Last year, we made a public commitment to double the number of Black and Latino leaders, managers, and senior individual contributors in our U.S. workforce by FY25. After a strong FY21, we are proud to report that we’re pacing ahead of schedule on this commitment, growing the Black leader, manager, and senior IC population by 35.0%, and the equivalent Latino population by 20.3%. Our highest growth has been at the leadership level, where Black and Latino representation at the Director+ level have grown by 1.5 pp and 1.0 pp, respectively over the past year. More broadly, we’ve seen strong growth in representation at all levels, where U.S. Black employee representation grew by 1.0 pp and Latino representation by 0.6 pp. We have also placed an emphasis on gender diversity globally. We saw progress in the representation of women in technical roles, which grew at 1.3 pp this year. Our representation of women in leadership remained stable at 41.8% and will continue to be a global focus area in each of our three regions.

Looking ahead, we will continue to build on the momentum we established in FY21 by focusing on our core strategic pillars — Environment of Belonging, Growth & Development, Inclusion Recruiting, and Strategic Partnerships. We also launched an Equity Strategy organization to help drive equal access and equitable outcomes in our products and platform experience. By continuing to invest in this forever work, we aim to create long-term, sustained progress that continues to help us evolve to where we aspire to be.

Environment of Belonging

Underpinning our strategy is a continued focus on the environment we create for every employee. Our priority is to ensure that our people managers provide inclusive leadership to their teams. This group—the people who most influence employee careers and the day-to-day working culture—is essential to our progress. 

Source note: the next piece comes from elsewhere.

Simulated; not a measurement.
{"subject": "A step of wet etching: the Y–O bond of Y(OH)₂(H₂O)–OY(OH)₂(H₂O), attacked in water by HF₂⁻, with 3 further water molecules", "context": "The cluster is a free molecule that stands for one site of Y₂O₃, with no lattice to hold it. A metal starts with at most four neighbours here, fewer than it has in many solids, and so may react far more easily than its film. Its levels include its uptake of water, which is taken to be fast, so they aren't like for like with a nonmetal's. B3LYP-D4, which chose how much it takes up, binds each further ligand about 10 kJ/mol more weakly than ωB97M-V, so it may have too few. The etchant is met in buffered and dilute HF. Clusters and etchants are crossed systematically, so this needn't be a workable etch, and one step's rate isn't a film's etch rate.", "cluster_smiles": "[OH][Y]([OH])(<-[OH2])[O:2][Y:1]([OH])([OH])<-[OH2]", "etchant_smiles": "[F-:3].F", "numbered_atoms": "1 is the centre, 2 leaves it, and 3 or an atom like it attacks. Protons on N, O, S and halogens are free to move, so the names are of the starting forms.", "total_charge": -1, "method": {"search": "A learned potential (OrbMol-v2), with a correction for the solvent that we fitted to DFT, searched at random for the complexes, intermediates and saddles, with protons passing directly or by way of the other molecules. It kept only paths on which the named etchant breaks the named bond, though a water may bind the centre too, and which leave the cluster's other bonds whole. So an attack by another of the molecules, on another bond or on a capping group may be faster. It also left out structures with a further bridge to a metal, which can be much lower. Most of that search ran on a quicker network that we taught to copy the potential, which then refined the lowest. All structures are closed shells, so no path by way of radicals, or of the solid's own electrons and holes, was searched.", "structures_and_vibrations": "B3LYP-D4 in PySCF, in a C-PCM continuum of water with SMD's radii (but at least 2 Å for metals), then converged the lowest candidates, followed each saddle downhill to both its ends by relaxations in short steps, and gave the vibrations, by differences of its forces. Its basis is def2-SVP on H to F, and def2-TZVP on heavier atoms without the main groups' f functions, with diffuse functions on N, chalcogens and halogens. Every structure, vibration and energy here is from DFT or beyond. B3LYP-D4 can misjudge two unlike saddles by 30 kJ/mol against ωB97M-V, so one that it passed over may be lower in that method.", "energies": "Final energies are single points by PySCF, in the def2-TZVPD basis with density fitting, in SMD's continuum of water at 25 °C, with SMD18's radii for Br and I and at least 2 Å for each metal. Elements past Kr have def2's scalar-relativistic core potentials, and there is no other relativity, no spin–orbit coupling and no counterpoise correction. The second continuum is C-PCM, with 1.2 times the van der Waals radii (1.32 Å for H, and at least 2.4 Å for metals) and no surface tensions. The values in a vacuum are on the same structures. There most ions with two or more negative charges don't bind their last electrons, which only the basis holds in. CCSD(T) is a composite estimate of its basis limit in a vacuum, with ωB97M-V's solvation energy added: Hartree–Fock in quadruple zeta, MP2's correlation extrapolated from triple and quadruple zeta (both by PySCF), and Psi4's DLPNO-CCSD(T) less its local MP2 in triple zeta, with its normal cut-offs, but for a tight one on pairs and looser ones on triples. The bases are jun-cc-pV(n+d)Z for H, B to F and Al to Cl, cc-pwCVnZ for the d block, and aug-cc-pwCVnZ less its highest diffuse shell for the heavier p block, with core potentials from Cu on. The d block's outer cores and the heavier p block's d shells are correlated, and other cores are frozen. On 14 small reactions of ours, the local approximation was 0.014 eV (0.6% of their mean size) from canonical CCSD(T) on average, and at most 0.04 eV (3%), and bound every complex a little too weakly.", "charges_and_bond_orders": "Charges, Wiberg's bond orders (both in intrinsic atomic orbitals) and frontier levels are ωB97M-V's in SMD. Atoms are numbered by their lines in that point's own structure, and angles are in degrees.", "free_energies": "A free energy adds to each method's energy the zero-point and thermal terms of a rigid rotor and harmonic oscillator, with Grimme's free-rotor entropy for soft modes, at 1 mol/L. Each state is the lowest arrangement that was found for it, with no symmetry number or entropy of conformers, so values are for one bond. Changes of conformer and of hydrogen bonds, the moves of protons away from an intermediate's centre or within the reactants' and products' complexes, and a metal's uptake of water are all taken to be fast.", "barriers_and_rates": "The barrier is the largest rise in free energy along the path, from the separate reactants, their complex, or any intermediate that is reached before that rise's top. B3LYP-D4, with estimated thermal terms, judges which minima off the path are so reached, and in a few cases in 1,000 a near tie there changes the barrier by 10 to 40 kJ/mol. Rates are Eyring's, with no tunnelling or recrossing. The continuum is that of pure water at 25 °C at every temperature, which is a rough stand-in for a hot or concentrated bath, and its own entropy is counted in the energy. Bringing molecules together costs a gas's entropy here, so a barrier from the separate reactants probably grows too fast with temperature, by roughly 15 kJ/mol in 100 K, and these rates give no reliable activation energy."}, "known_errors": "These calculations missed their check against measurements, in every method. On 31 measured rates of molecules in water, ωB97M-V's barriers are 14 kJ/mol (18%) off on average, which is over a hundredfold in rate. It orders 50 of 53 clearly different pairs of molecules' rates rightly, but its differences are about as far off as the measured ones are large. Against 19 etch rates of Si, Ge and their compounds, each taken as one site's barrier, it's 29 kJ/mol (31%) off, and orders only 16 of 21 clear pairs rightly, so it doesn't predict selectivities. Its 22 activation energies are 30 kJ/mol (51%) too low on average. No molecule tested an oxidation, fluoride's attack on Si, or any bond of Si or Ge but Si–O, and nothing tested HfO₂, ZrO₂, a low-k film or any III–V compound but AlN. For metals, ωB97M-V's barriers are 16 kJ/mol (30%) too low on average for eight exchanges on dissolved Al and Ga. Against nine etch rates of metals' oxides they are 41 (51%) too low, and order only 9 of 14 clear pairs rightly. In our own tests, three new searches in place of the one, with a slightly earlier way of choosing the path, moved 102 barriers by 4 kJ/mol (6%) on average, 13 of them by over 10, and by at most 26. Converging and vibrating the structures again in a triple-zeta basis on every atom moved 21 smaller cases' barriers by 1.2 kJ/mol (1.4%) on average, and by at most 4. The forces leave out the grid's response. Adding it, on a finer grid, moved 34 structures' free energies by 0.3 kJ/mol on average (0.4% of a typical barrier), and by at most 3.", "separate_reactants": {"about": "The zero of every level is the cluster alone at 1 mol/L, and the etchant together with its waters at 1 mol/L, each in the continuum. The cluster's lowest form has OH(Y) and OH(Y)(Y) in place of the named form's O(Y)(Y) and OH₂(Y). Its metal has taken up no more water there, so the other levels include any that it then binds.", "cluster": {"centre": "Y6", "centre's_charge": 1.62, "centre's_neighbours": [{"atoms": "Y6–O5", "group": "OH(Y), which leaves", "length_ang": 2.226, "bond_order": 0.5, "charge": -0.84, "hydrogen_bonds_accepted": 0}, {"atoms": "Y6–O7", "group": "OH", "length_ang": 2.124, "bond_order": 0.77, "charge": -0.94, "hydrogen_bonds_accepted": 0, "angle_from_the_leaving_atom": 111}, {"atoms": "Y6–O8", "group": "OH₂", "length_ang": 2.311, "bond_order": 0.38, "charge": -0.75, "hydrogen_bonds_accepted":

Our approach is a holistic three-part strategy focused on expectations, education, and accountability. We began by setting a clear expectation that every manager globally must cultivate an inclusive leadership skill set to succeed at LinkedIn. Over 75% of people managers completed our Leading with Inclusion half-day learning event this year, which was offered in every global region, and we’re already seeing a positive impact on the teams of managers who have gone through the learning. Knowing that inclusive leadership is a lifelong pursuit, we will be rolling out new learning paths and engagement tools this year.

Our Employee Resource Groups (ERGs) are an important foundation for an environment of belonging, and we have invested in the 500+ ERG leaders who contribute their skills and energy to this goal. We not only see these employees as leaders in their ERG communities, but also as current and future leaders of LinkedIn’s business. This year we introduced Distinguish, a program to recognize the contributions of our global ERG co-chairs through financial awards and other forms of recognition. This program is part of a broader strategy that includes investing in leadership and business strategy skills for our global ERG leaders through our C.E.O. leadership program. Beyond these initiatives, our environment of belonging strategy includes Allyship Academy, efforts centered around people with disabilities, and Aboriginal and Torres Strait Islander people, and executive and leadership engagement. [Learn more about this work here]

Growth & Development 

The core to sustaining an inclusive and diverse workforce is ensuring that employees from all backgrounds—especially those from historically excluded or marginalized groups—have the same opportunity to grow and develop their careers. Over the past year, we have deepened and expanded our growth & development work across regions, audiences, and levels.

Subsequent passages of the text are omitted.